Qin Yuefei works at the Baiyun village. (Photo by Wang Zhuangfei/China Daily)
Heading all the way to the south from Changsha, the capital city of Hunan province, and after nearly three hours driving, you will find yourself lost in the vast countryside, the narrow lanes, farmlands and houses, which all look identical.
Only the locals can help you find the destination: a small, unknown village called Baiyun, literally translated as white cloud.
That's where Qin Yuefei works and lives.
As the first Ivy League village official in China, the 32-year-old has recently received the annual Touching China award by China Central Television, which recognizes the country's most inspiring role models, in early February.
Graduating from Yale University in 2011, with major in political science and economics, unlike most overseas Chinese students who take up highly paid jobs in New York or Beijing, Qin has been making less than 2,000 yuan a month as a village chief in a remote Chinese rural township for the past six years.
"Lots of people question my decision. Why a Yale graduate came to work in a remote impoverished village? Is he crazy?" says Qin, in a four-floor building, where the village officials have meetings, work and where Qin lives.
"Why not? The food is healthy and safe, the view outside my window is beautiful, and I don't have to pay rent," he jokes.
Qin was born in Chongqin, southwest China's Sichuan province, to blue-collar parents. His mother, who was good at playing violin and gymnastics, sent Qin to study English when he was two. To give her son better education, she took Qin to study in primary schools in Beijing and Shanghai. With the help of relatives, she pulled through the financial problems.
In 2005, Qin graduated from Chongqing Nankai Middle School, passed the SAT with high scores and got full marks on his TOEFL exam, which enabled him to receive a full scholarship offer from Yale University.
It was the ambition to make a difference for the rural township in China that excited him, the thrill of doing something valuable taking him to the rural China.
"What I learned from Yale is how to find out problems and how to use scientific method to solve problems. Rural China interests me. There are many parents, just like my parents, hoping to offer their children better lives and education. I want to help," says Qin, adding that his parents have always supported of his choice.
He was also inspired by Teach For America, a nonprofit organization founded by Wendy Kopp based on her 1989 Princeton University undergraduate thesis to recruit America's top college graduates to teach in some of the poorest areas of America.

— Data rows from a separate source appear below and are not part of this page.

Relaxed structures from a DFT study of an interstitial O2 molecule in amorphous In-Ga-Zn oxide (In:Ga:Zn = 5:1:6)

They can include metastable forms and reference structures, such as a clean host or a free molecule. Learned potentials proposed many of the starting structures, and made any amorphous part.

A periodic cell (Ga6In30O92Zn36, net moment 2 μB), relaxed in r2SCAN:
164
Lattice="12.7773 0 0 0 12.7773 0 0 0 12.7773" pbc="T T T"
O 12.602 3.967 0.062
In 2.002 4.606 0.108
Zn 5.145 8.636 0.09
O 1.141 6.534 0.239
O 7.698 0.164 0.322
Zn 4.287 11.958 0.35
In 1.065 8.58 0.624
In 8.522 5.23 0.664
Zn 9.111 11.596 0.679
O 4.307 4.101 0.836
O 9.265 9.74 0.849
O 7.974 7.175 0.923
Zn 5.024 2.295 1.069
O 10.572 5.518 1.357
O 2.604 12.506 1.37
O 10.058 1.992 1.488
Zn 11.83 12.617 1.489
O 12.593 10.739 1.648
O 6.781 2.267 1.692
In 11.504 3.376 1.757
In 11.042 9.32 1.823
In 1.989 1.811 1.867
O 5.538 8.748 1.971
O 5.417 11.915 2.015
Zn 6.874 0.392 2.111
O 12.732 1.551 2.216
O 2.018 4.116 2.179
O 10.126 12.141 2.301
In 6.491 6.919 2.419
O 1.947 8.921 2.449
O 7.477 4.986 2.489
O 4.47 6.364 2.531
Ga 3.783 4.704 2.57
O 12.266 7.614 2.724
O 3.885 1.818 2.765
Zn 3.744 8.252 2.771
Ga 11.212 6.14 3.031
Zn 1.136 10.691 3.048
Zn 5.974 10.301 3.057
Zn 9.712 1.195 3.245
Zn 7.376 3.148 3.213
In 3.705 12.299 3.297
O 11.99 4.506 3.407
O 8.008 0.275 3.732
O 10.222 9.52 3.747
O 4.12 10.28 3.828
Zn 9.075 11.254 3.778
Zn 1.056 4.268 3.915
O 9.184 3.265 3.975
Zn 0.026 1.05 4.139
O 1.552 12.402 4.067
O 9.929 6.574 4.243
O 7.471 10.124 4.232
O 3.838 4.197 4.337
Zn 8.474 5.287 4.26
O 7.261 7.103 4.307
Zn 8.736 8.364 4.269
In 0.912 7.83 4.382
O 1.333 2.443 4.513
Ga 4.439 2.396 4.554
O 3.1 7.656 4.621
O 4.947 0.462 4.751
O 0.587 9.943 4.81
O 11.007 1.089 4.879
O 6.279 2.771 4.868
O 1.283 5.762 5.139
In 7.003 0.794 5.458
In 11.303 9.75 5.55
In 3.791 9.344 5.655
In 10.15 3.007 5.765
In 3.358 5.827 5.785
O 9.534 11.148 5.814
O 12.091 7.857 5.893
Zn 10.634 6.589 6.11
In 1.229 11.591 6.077
Ga 1.916 2.257 6.218
O 8.137 5.06 6.243
O 3.719 2.17 6.304
Zn 6.512 3.971 6.389
O 11.112 4.695 6.442
O 5.378 5.732 6.418
In 6.945 7.048 6.396
O 8.637 8.384 6.388
In 7.55 10.262 6.395
O 3.183 11.145 6.424
Zn 4.38 12.619 6.498
O 8.49 1.619 6.668
Zn 0.176 5.193 6.651
O 5.624 8.825 6.693
O 6.443 12.016 6.816
In 10.41 12.75 6.765
O 12.062 11.262 6.932
O 1.241 0.736 7.099
O 0.975 3.456 7.245
O 2.713 8.112 7.22
O 10.798 1.949 7.541
O 3.226 4.954 7.713
Zn 8.918 5.272 8.044
O 10.239 6.755 8.059
Zn 4.42 2.324 8.229
O 5.964 3.45 8.181
O 4.358 0.335 8.4
In 12.589 2.171 8.381
Zn 5.038 5.167 8.353
O 0.695 6.101 8.377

"Sixty percent of the graduates from Yale and Harvard in 2011 applied for the program. Only the best among them can get the job. The number really shocked me. It made me think," he says.
In 2005, the Chinese government started encouraging university graduates to work in China's villages to improve and strengthen rural administration, as well as to create more jobs for graduates. The government offers preferential policy toward graduates who work as village officials, such as getting extra bonus scores in post-graduate exam or civil service exam.
It's good news for Chinese college graduates, who face severe competition for jobs. Qin is among more than 220,000 university graduates who are serving as village chiefs around the country's over 500,000 administrative villages by 2015, according to People's Daily.
It also stirs questions since the generation, born in 1980s, is the first to be born under the China's one-child policy. Without siblings, they grew up being pampered and shoulder great expectations from their families. Their upbringing are heavily influenced by the economic reforms, indulged in mass consumerism and embraced Western pop culture.